Ukraine: UN lead vows to stay put near Zaporizhzhia power plant despite ‘close gunfire’

International Atomic Energy Agency (IAEA) chief Rafael Grossi (C) talks to the press past Minister of Energy of Ukraine German Galushenko (L) and the head of Ukraine's Energoatom Petro Kotin on a road outside Zaporizhzhia city

(Picture: AFP via Getty Images)

The chief of the United Nations’ atomic watchdog has vowed the organisation will stay at the Russian-occupied Zaporizhzhia power plant in Ukraine, despite gunfire being “uncomfortably” close.

International Atomic Energy Agency (IAEA) chief Rafael Grossi said experts would continue to stay at the Zaporizhzhia facility - having spent several hours there on Thursday.

Both Russia and Ukraine said they fear a possible radiation disaster as a result of shelling, that the two sides blame on each other.

Mr Grossi told Reuters that he had been able to tour the entire site, seeing key areas such as the emergency systems and control rooms. His team would now need to do a lot of work to finish its analysis of worrisome technical aspects, he said.

"We are not going anywhere. The International Atomic Energy Agency is now there, it is at the plant and it is not moving - it's going to stay there,” he said.

"We're going to have a continued presence there at the plant with some of my experts," he told reporters once he had crossed back into Ukrainian-held territory.

Those experts, he said, would provide what he called an impartial neutral technically sound assessment of what was happening on the ground. They would dig deeper into conditions and deliver a report.

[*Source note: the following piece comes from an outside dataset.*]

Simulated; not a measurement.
{"formula": "ScVO4", "space_group": "I4_1/a", "property": "point defect", "of": {"defect": "Mg on Sc's site"}, "method": {"name": "DD-RSH-CAM supercell at one k-point, with the atoms held where r²SCAN left them after a search in PBEsol, and corrected for its size", "program": "VASP 6.6.1, with our DFT code for the band gap and the permittivities, and pydefect 0.10.1 for the correction", "known_error": "Four deep acceptors' levels were 0.4 to 1.2 eV deeper than measured."}, "notes": ["Charges from +3 to −1 were calculated, in a supercell of 96 atoms whose images lie 9.7 Å apart. There, at one mean-value k-point, away from Γ, VASP relaxed 13 defect structures with PBEsol, and then, with r²SCAN, the best at each charge that the defect held. A relaxation stops, often at its first step in the second functional, once it is predicted to gain under 4 meV more in the first or 8 meV in the second, and that gain is counted. One that runs out of steps may have up to 50 meV left. The size correction (after Kumagai and Oba) uses a static permittivity of 16 to 25 by axis.", "VASP then ran DD-RSH-CAM on four of the defect's structures and on the perfect cell, with the atoms held. Those are the states that were stable in r²SCAN or might become so, and the hybrid hasn't tested any other charge. The valence-band top is the perfect cell's highest level, moved by r²SCAN's step from its k-point to the true top, and the gap of 4.9 eV is DD-RSH-CAM's by our DFT code. DD-RSH-CAM's share of exact exchange falls from 100% at short range to 18% at long range, which is the inverse of the crystal's electronic permittivity, and is half way between at 0.3 Å. Where a band edge is made of d levels whose shell isn't full, DD-RSH-CAM's gap can be far too wide: by 1 to 3 eV in the monoxides from MnO to NiO (Liu et al., 2020, J. Phys.: Condens. Matter 32, 015502). In our tests it is 0.7 eV too wide in TiO₂, whose shell is empty, and in LiCoO₂, whose cobalt has no moment, it is 6.5 eV where HSE06 gives 4.2.", "This Mg has no valence electron left to give once the defect's charge is −1, so at +1 the further holes are on the host's atoms, some of which may have formed a new bond. Only the nearest neighbours are listed, so longer bonds may be left out.", "The remaining notes are on the crystal's structure and ground state.", "In our tests on thirteen oxides of pentavalent V, the gap in r²SCAN was from 13% narrower than the measured one to 30% wider, and more often wider."], "caution": "Some of these results are doubtful; see the notes after them.", "structure": {"origin_choice": 2, "cell": {"a": 4.851, "c": 10.621}, "sites": [["Sc", "4a", 0, 0.25, 0.125], ["V", "4b", 0, 0.25, 0.625], ["O", "16f", 0.1617, 0.0111, 0.2928]], "relaxed_in": "r²SCAN", "starting_structure": "a calculated one from the Open Quantum Materials Database"}, "values": {"host_band_gap_eV": 4.91, "stable_charges": [1, -1], "transition_levels": [{"charges": "+1/-1", "above_valence_band_eV": 1.59, "below_conduction_band_eV": 3.32}]}, "ground_state": {"method": "r²SCAN", "program": "our DFT code", "energy_above_hull_meV_per_atom": 24, "magnetic_order": "none"}, "notes_on_the_results": {"notes": ["As the Fermi level rises through the gap, the defect's charge goes from +1 to −1. (+1/−1) lies 1.59 eV above the valence-band top and 3.32 eV below the conduction-band bottom. It takes more than one electron at once (negative U), and there the charge 0 lies 0.31 eV higher.", "Counting from the valence-band top, the study from r²SCAN's energies, in HSE06's gap of 4.0 eV, has (+1/−1) at 0.89 eV. That puts (+1/−1) 3.08 eV below HSE06's conduction-band bottom.", "At a charge of −1, it has 8 O at 2.21 to 2.30 Å, where Sc had 8 O at 2.19 to 2.27 Å. At a charge of +1, it has 8 O at 2.09 to 2.51 Å, where Sc had 8 O at 2.19 to 2.27 Å, and lies 0.3 Å off the site, and one O atom has moved 0.9 Å off its site.", "At a charge of 0, DD-RSH-CAM leaves a force of 1.9 eV/Å, net of any in the perfect cell, on an atom of a localised state that misses being stable by 0.31 eV, so that state might gain up to some tenths of an eV by relaxing.", "The remaining notes are on the crystal's structure and ground state.", "The crystal lies 24 meV per atom above another structure of this formula, a measured one (COD 4501809) in space group I4_1/amd."]}, "run_times": {"this_property": ["Our DFT code, r²SCAN DFPT permittivity and Born charges with their ground state (12 atoms, 128 k-points, further k-points of its own for the field's response): 7 s on 16 vCPUs (AMD EPYC).", "Our DFT code, RPA@r²SCAN dielectric matrix at one q-point with its ground state (12 atoms, 9 k-points, 1,122 empty bands, 150 eV screening cutoff): 15 s on 16 vCPUs (AMD EPYC).", "Our DFT code, DD-RSH-CAM single point (12 atoms, 75 k-points): 19 s on 16 vCPUs (AMD EPYC).", "Our DFT code, DD-RSH-CAM's screened stand-in single point with band energies (12 atoms, 75 k-points, bands at 1 k-point): 40 s on 16 vCPUs (AMD EPYC).", "Our DFT code, r²SCAN single point (12 atoms, 75 k-points): 4 s on 4 vCPUs (AMD EPYC).", "Our DFT code, HSE06 single point with band energies (12 atoms, 75 k-points, bands at 1 k-point): 24 s on 16 vCPUs (AMD EPYC).", "Our DFT code, r²SCAN single point with band energies (12 atoms, 147 k-points, bands at 4 k-points): 6 s on 4 vCPUs (AMD EPYC).", "Our DFT code, r²SCAN DFPT Γ-point phonons, permittivity and Born charges with their ground state (12 atoms, 128 k-points, further k-points of its own for the field's response): 15 s on 16 vCPUs (AMD EPYC).", "pydefect, finite-size charge corrections, 22 runs: 2 to 7 s each on 4 vCPUs, summing to 74 s.", "Its runs, timed or not, include those on the perfect crystal, and the semilocal search for the defect's structures."]}}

"It is obvious that the plant and the physical integrity of the plant has been violated, several times ... this is something that cannot continue to happen," he said.

The IAEA team, which crossed the frontline into Russian-held territory, was delayed several hours by shelling near the site of the plant.

"This morning the situation was pretty difficult but ... having come this far, I was not going to stop," said Mr Grossi.

"There were moments where fire was obvious, heavy machine gun, artillery mortars, at two or three times (it was) really very concerning I would say for all of us."